Dotson knew that the ATF had been focusing on a middleman named Manuel Salis Acosta, who was coordinating straw buyers.

But McAllister had refused to arrest him since she was convinced the ATF could use him to catch someone higher up.

But now that the ATF had learned Acosta's bosses were informants, they'd hit a wall.

No one could could touch them.

The irony was brutal.

After letting so many guns slip through the border, it turned out Acosta was the biggest fish they could possibly catch.

But after hearing the news, Dodson felt a strange sort of relief.

At least now, maybe they'd finally arrest Acosta and end this nightmare.

Then Dodson could go back to what he came here to do.

stopping guns from reaching Mexico in the first place.

He walked over to McAllister's office and found her with another supervisor.

He asked when she wanted to move in on Acosta.

McAllister cocked her head, confused.

She asked why they would move in on him when they just tapped his phones.

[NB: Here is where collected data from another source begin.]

Machine-learned estimates follow: all values approximate what the named method would give, and none is a calculation or measurement. Some random noise has been added.

In this work, the binding energy (cost of moving the two defects far apart, all species neutral) for SiGe (F-43m) with N occupying one Si site sitting right next to the H_Si substitutional defect at the ML-predicted HSE06 level is 1.3 eV.
If you need the segregation energy (energy change on moving the dopant from inside the semiconductor to its most stable interface site) for W at an interstitial site at the interface between NbPtSi and Si(001) (remark: an idealized interface), ML-predicted r2SCAN gives -2.1 eV.
For a system consisting of the complex formed when Sc at an interstitial site joins a dopant-vacancy complex of composition Se3V in silicon, the ML-predicted HSE06 capture energy (drop in energy on adding one neutral interstitial to the neutral cluster) is about 2.07 eV.
Modelling Mg occupying one B site with the V_B defect as its nearest neighbour in zinc-blende BAs with ML-predicted HSE06, one finds that the binding energy (separated minus paired, all defects neutral) is about 1.8 eV.
Density functional theory with ML-predicted HSE06 puts the pair binding energy for substitutional Re on the Si site immediately neighbouring substitutional Na on the N site in orthorhombic Si2N2O (remark: all defects neutral) at 1.6 eV.
Note that the ML-predicted r2SCAN minimum segregation energy (interface minus semiconductor interior, at the most favourable site) for interstitial N at an interface site in the amorphous AlLaO3/Ge(001) stack (remark: an idealized interface; a learned potential made the glass) is about -2.00 eV.
The ML-predicted HSE06 prediction for the defect-pair binding energy of the Zn interstitial paired with one Sb atom in place of a host F atom at nearest-neighbour distance in CaF2 (remark: all defects neutral) is 3.5 eV.
When P at a site normally held by Si where amorphous Ga0.7La0.3O1.5 meets Si(001) (remark: an idealized interface; a learned potential made the glass) is treated with ML-predicted r2SCAN, the dopant segregation energy (best interface site relative to the semiconductor interior, negative if the interface is preferred) is -0.7 eV.
This section concerns Cu3Au(111) bonded to VB(101) (CrB structure) with 1.2e15 N atoms per square centimetre in between (remark: not checked against measurements), whose interfacial work of separation (both surfaces relaxed, impurity retained by the one that binds it more strongly) in ML-predicted r2SCAN is 1.0 J/m2.
The ML-predicted HSE06 value of the defect-pair binding energy for Be occupying one Ge site directly beside In on the Ge sublattice in SiGe (F-43m) (remark: all defects neutral) is 0.3 eV.
The pair binding energy (energy of the isolated neutral defects minus that of the neutral pair) for the first-neighbour pair formed by an extra Sc atom on the monolayer and a single Re atom replacing Mo in monolayer MoS2, according to ML-predicted HSE06, is about 1.33 eV.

Dotson stared back at her.

He felt his blood pressure rising.

He said they already had enough evidence to arrest Acosta, so there was no need to tap his phones.

Plus, there was no chance of capturing anyone above him.

McAllister rolled her eyes.

She told him the Department of Justice was watching this case closely.

It was going to be a huge win for their agency.

The other supervisor chimed in, saying that they couldn't give Dotson more details.

He just wouldn't understand.

Dotsu knew that blowing up with them wouldn't achieve anything more than getting him punished.

He walked out feeling stunned.

It seemed his bosses had no plan at all.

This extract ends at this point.